01-02-2021, 07:34 PM
(This post was last modified: 01-03-2021, 12:47 AM by outofstock.)
(01-02-2021, 06:44 PM)x34cha Wrote: So what you need is to find all passwords in the second list that arnt in the first list and extract those.
In a nutshell yes this is exactly what I am looking to do because hashing is much slower than password generation. I have done some google searches but those have dealt with smaller lists but have been having difficulty finding anything on how to deal with a problem of this scale. The 40 billion passwords I have already generated (let's call this my base set of unique) takes up ~1.2TB of space.
I imagine things like pre-sorting both the master and new list before comparing will help, but before writing my own custom algorithm to do this extraction process, I'm just trying to get input from the community on whether or not some kind of framework already exists to deal with this problem at this scale.
In the mean time I will start working on this to the side and try the following:
1. Store masterpwlist and newpwlist in two pre-sorted files (alphabetical?)
2. Iterating through newpwlist one-by-one and do a "<" lexicographic string comparison (all I really know is Python) against masterpwlist.
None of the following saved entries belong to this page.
1. Ir3Ni [P4/mmm], neutral Ni-on-Ir antisite (next to 12 Ir), 32-atom cell: SCAN+rVV10 density of electronic states g(E) within roughly 0.4 eV on either side of the Fermi level 1.051 states/eV per atom
2. hafnium zirconium oxide (HfZr3O) [R-3m]: HSE06 hybrid DFT density of electronic states g(E) within roughly 0.4 eV on either side of the Fermi level 0.580 states/eV per atom
3. Ga6PSb5 [Pm]: HSE06 hybrid DFT density of electronic states g(E) within roughly 0.4 eV on either side of the Fermi level 0.015 states/eV per atom
4. palladium nickel platinum germanide (PdNi5PtGe4) [P3m1], neutral missing nickel atom (next to 6 Ge, 4 Ni and 1 Pt), 33-atom cell: HSE06 hybrid DFT density of electronic states g(E) within roughly 0.4 eV on either side of the Fermi level 0.356 states/eV per atom
5. intermetallic Ta12OsRu3 [I4/mmm]: DFT (PBEsol) density of electronic states g(E) within roughly 0.4 eV on either side of the Fermi level 0.548 states/eV per atom, mixing energy relative to Ta3Ru and Ta3Os in the P4/mmm structure -0.663 meV per atom
6. intermetallic Y4Au3Al [Pmm2], copper dopant on a gold site (site 1 of 3), 1 in 12: DFT-LDA density of electronic states g(E) within roughly 0.4 eV on either side of the Fermi level 0.893 states/eV per atom
7. lanthanum rhodium silicide (LaRhSi2) [C2/c], potassium dopant on a lanthanum site, 1 in 8: HSE06 hybrid DFT density of electronic states g(E) within roughly 0.4 eV on either side of the Fermi level 0.389 states/eV per atom
8. Sc4SnBi [Imma]: DFT (PBEsol) density of electronic states g(E) within roughly 0.4 eV on either side of the Fermi level 0.871 states/eV per atom, mixing energy relative to Sc2Sn and Sc2Bi in the P4/nmm structure -10.70 meV per atom
9. L12 NbRu3: rSCAN density of electronic states g(E) within roughly 0.4 eV on either side of the Fermi level 1.073 states/eV per atom
10. intermetallic Sc3HfAl8 [Cm], neutral hafnium-on-aluminum antisite (site 2 of 4), 36-atom cell: HSE12s density of electronic states g(E) within roughly 0.4 eV on either side of the Fermi level 0.447 states/eV per atom
11. intermetallic Nb7Pt [R-3m], neutral missing niobium atom (site 3 of 3), 32-atom cell: DFT (PBEsol) density of electronic states g(E) within roughly 0.4 eV on either side of the Fermi level 0.900 states/eV per atom
12. iridium nickel germanide (IrNi2Ge) [P4/mmm], neutral hydrogen in an interstitial position, 32-atom cell: BEEF-vdW density of electronic states g(E) within roughly 0.4 eV on either side of the Fermi level 0.809 states/eV per atom
13. BaIr2BP [I4mm], carbon dopant on a boron site, 1 in 5: r2SCAN meta-GGA density of electronic states g(E) within roughly 0.4 eV on either side of the Fermi level 0.241 states/eV per atom
14. intermetallic IrNi2 [I4/mmm]: optB86b-vdW density of electronic states g(E) within roughly 0.4 eV on either side of the Fermi level 1.682 states/eV per atom
15. ZrInSn [Cmcm], neutral Zr vacancy, 36-atom cell: GAM density of electronic states g(E) within roughly 0.4 eV on either side of the Fermi level 0.486 states/eV per atom
16. CoSn2 [I4/mcm], As substituting for Co, 1 in 8: DFT (PBEsol) density of electronic states g(E) within roughly 0.4 eV on either side of the Fermi level 0.575 states/eV per atom
17. intermetallic La2YPt4Ga3 [C222], neutral gallium-on-platinum antisite (site 3 of 3), 30-atom cell: HSE06 hybrid DFT density of electronic states g(E) within roughly 0.4 eV on either side of the Fermi level 0.483 states/eV per atom
18. yttrium rhodium platinum boride (YRh2PtB) [P2/m], hafnium dopant on an yttrium site, 1 in 6: DFT (PBEsol) density of electronic states g(E) within roughly 0.4 eV on either side of the Fermi level 0.325 states/eV per atom
19. barium tantalum oxide (BaTa5O8) [P4/m], neutral nitrogen in an interstitial position, 28-atom cell: HISS density of electronic states g(E) within roughly 0.4 eV on either side of the Fermi level 0.156 states/eV per atom
20. intermetallic Mg3La2YAg3 [Amm2]: r2SCAN meta-GGA density of electronic states g(E) within roughly 0.4 eV on either side of the Fermi level 0.874 states/eV per atom
21. titanium tin selenide (Ti2Sn3Se10) [C2/m]: rVV10 density of electronic states g(E) within roughly 0.4 eV on either side of the Fermi level 0.430 states/eV per atom
22. intermetallic TaMn4Ru [F-43m], copper dopant on a ruthenium site, 1 in 4: TPSS (remark: doubtful: the average over energy may be far from the value at the Fermi level itself, and can even change the other way) density of electronic states g(E) within roughly 0.4 eV on either side of the Fermi level 1.267 states/eV per atom
23. intermetallic Nb3Au2 [I4/mmm], tungsten dopant on a niobium site (next to 2 Au and 12 Nb), 6.67% W: HSE06 hybrid DFT density of electronic states g(E) within roughly 0.4 eV on either side of the Fermi level 0.477 states/eV per atom
24. Ta2BP [P63/mmc], neutral missing tantalum atom, 32-atom cell: DFT (PBEsol) density of electronic states g(E) within roughly 0.4 eV on either side of the Fermi level 0.339 states/eV per atom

First-principles data

Sc2HfTiRu2Co2 in P4mm, 1 + 1 superlattice by r²SCAN => density of electronic states g(E) within roughly 0.4 eV on either side of the Fermi level 0.371 states/eV per atom, near-E_F spin polarization 29.06 %, largest local magnetic moment (spin contribution) 1.240 μB
PdAu4 in Immm by optB86b-vdW => density of electronic states g(E) within roughly 0.4 eV on either side of the Fermi level 0.358 states/eV per atom
ZrTl3Cd3 in R-3m, #166, superlattice with a 1 + 1 repeat by r2SCAN-L => density of electronic states g(E) within roughly 0.4 eV on either side of the Fermi level 0.366 states/eV per atom
TaNbCr4 in F-43m by GGA-PBEsol => density of electronic states g(E) within roughly 0.4 eV on either side of the Fermi level 1.095 states/eV per atom
Rh6IrPt in P4/nmm, 2 + 2 superlattice by LDA => density of electronic states g(E) within roughly 0.4 eV on either side of the Fermi level 1.421 states/eV per atom
MnRh in Pm-3m, #221 by LDA => density of electronic states g(E) within roughly 0.4 eV on either side of the Fermi level 0.884 states/eV per atom, near-E_F spin polarization 53.88 %, largest local magnetic moment (spin contribution) 3.259 μB; vs experimental value: MnRh (tetragonal CuAu (L1_0) type, P4/mmm): ordered moment = 2.3 μB (for Mn, 77 K, neutron diffraction)
Sc6Ru4FeCo in Pmma, #51, superlattice with a 2 + 2 repeat by HSE => density of electronic states g(E) within roughly 0.4 eV on either side of the Fermi level 0.420 states/eV per atom, near-E_F spin polarization -18.66 %, largest local magnetic moment (spin contribution) 2.960 μB
LuScCu2Si2 in P-3m1, 1 + 1 superlattice by LDA => density of electronic states g(E) within roughly 0.4 eV on either side of the Fermi level 0.452 states/eV per atom
ZrSe in Cmcm, #63 by GGA-PBEsol => density of electronic states g(E) within roughly 0.4 eV on either side of the Fermi level 0.371 states/eV per atom
Fe2CoNi4W in P4/mmm, #123, superlattice with a 2 + 2 repeat by GAM => density of electronic states g(E) within roughly 0.4 eV on either side of the Fermi level 0.983 states/eV per atom, near-E_F spin polarization -43.87 %, largest local magnetic moment (spin contribution) 2.993 μB
YSc2Pd3 in P4/mmm, #123 by GGA-PBEsol => density of electronic states g(E) within roughly 0.4 eV on either side of the Fermi level 0.694 states/eV per atom
Sc3B in R-3m, #166 by LDA (VWN) => density of electronic states g(E) within roughly 0.4 eV on either side of the Fermi level 1.462 states/eV per atom
L12 TiPd3 in Pm-3m by LDA => density of electronic states g(E) within roughly 0.4 eV on either side of the Fermi level 0.914 states/eV per atom
AlB2 in P6/mmm, #191 by r²SCAN => density of electronic states g(E) within roughly 0.4 eV on either side of the Fermi level 0.117 states/eV per atom
PdNi2 in P-3m1, #164 by PBEsol+SOC => density of electronic states g(E) within roughly 0.4 eV on either side of the Fermi level 1.495 states/eV per atom, largest local magnetic moment (spin contribution) 0.731 μB, largest orbital moment magnitude on any atom 0.066 μB
VFe2NiPt in P2/c, #13, superlattice with a 2 + 2 repeat by GGA-PBEsol (remark: doubtful) => density of electronic states g(E) within roughly 0.4 eV on either side of the Fermi level 1.108 states/eV per atom, near-E_F spin polarization -25.25 %, largest local magnetic moment (spin contribution) 2.486 μB
Ni4Si in I4/m, #87 by v2-sregTM => density of electronic states g(E) within roughly 0.4 eV on either side of the Fermi level 1.168 states/eV per atom
D022 TaAl3 in I4/mmm, #139 by HSE => density of electronic states g(E) within roughly 0.4 eV on either side of the Fermi level 0.126 states/eV per atom
VPdAu in Pmmm, #47, superlattice with a 1 + 1 repeat by r²SCAN => density of electronic states g(E) within roughly 0.4 eV on either side of the Fermi level 0.790 states/eV per atom
Nb5Cr in Cmmm by optPBE-vdW => density of electronic states g(E) within roughly 0.4 eV on either side of the Fermi level 1.256 states/eV per atom
CV2 in P-3m1 by rev-vdW-DF2 (remark: doubtful: the average over energy may be far from the value at the Fermi level itself, and can even change the other way) => density of electronic states g(E) within roughly 0.4 eV on either side of the Fermi level 0.645 states/eV per atom
Zr2WSiGe in P2/m, #10, superlattice with a 4 + 4 repeat by GGA-PBEsol => density of electronic states g(E) within roughly 0.4 eV on either side of the Fermi level 0.366 states/eV per atom
HfTiPd2Ni2Al2 in P-4m2, #115, superlattice with a 1 + 1 repeat by GGA-PBEsol => density of electronic states g(E) within roughly 0.4 eV on either side of the Fermi level 0.665 states/eV per atom
Ni5CuSb2 in R-3m, #166 by r²SCAN => density of electronic states g(E) within roughly 0.4 eV on either side of the Fermi level 0.573 states/eV per atom
Nb6AlSb in Pm-3, 1 + 1 superlattice by r²SCAN => density of electronic states g(E) within roughly 0.4 eV on either side of the Fermi level 1.040 states/eV per atom
ordered GaSb0.5As0.5 in P3m1, #156, superlattice with a 1 + 1 repeat by GGA-PBEsol => density of electronic states g(E) within roughly 0.4 eV on either side of the Fermi level 0.060 states/eV per atom
Fe4Ni2AlGa in P-4m2, #115, superlattice with a 2 + 2 repeat by TPSS => density of electronic states g(E) within roughly 0.4 eV on either side of the Fermi level 0.580 states/eV per atom, near-E_F spin polarization -15.47 %, largest local magnetic moment (spin contribution) 2.632 μB
CoNiCuSn in Amm2, #38, superlattice with a 1 + 1 repeat by SOGGA => density of electronic states g(E) within roughly 0.4 eV on either side of the Fermi level 0.909 states/eV per atom, near-E_F spin polarization -6.61 %, largest local magnetic moment (spin contribution) 0.423 μB
TaFe2Ni2Zn in P-4m2, #115, superlattice with a 2 + 2 repeat by r²SCAN => density of electronic states g(E) within roughly 0.4 eV on either side of the Fermi level 0.742 states/eV per atom, near-E_F spin polarization -23.53 %, largest local magnetic moment (spin contribution) 2.464 μB
Ta2NiRh in P2/m, 2 + 2 superlattice by LDA => density of electronic states g(E) within roughly 0.4 eV on either side of the Fermi level 0.944 states/eV per atom
Ni3Sb in Pm-3m, #221 by vdW-DF3-opt1 => density of electronic states g(E) within roughly 0.4 eV on either side of the Fermi level 0.772 states/eV per atom
ordered Ta1.5Nb1.5Pt in R32, #155, superlattice with a 1 + 1 repeat by HSE => density of electronic states g(E) within roughly 0.4 eV on either side of the Fermi level 0.723 states/eV per atom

Once that returns False, do an "==" comparison and if False it is unique. I'll dump that to a new file called uniquepwlist to run hashcat on. And by keeping track of position of masterpwlist, I should no longer have to start from the beginning of it on the next word comparison. Once hashing is done I can merge the uniquepwlist into masterpwlist.
Honestly I have no idea if that's the best or most efficient thing to do, but it's something to start with.
Edit: The more I read I see I may have described a merge sort, and maybe doable via command line expanding on what undeath said: Sort -u both files and then merge sort.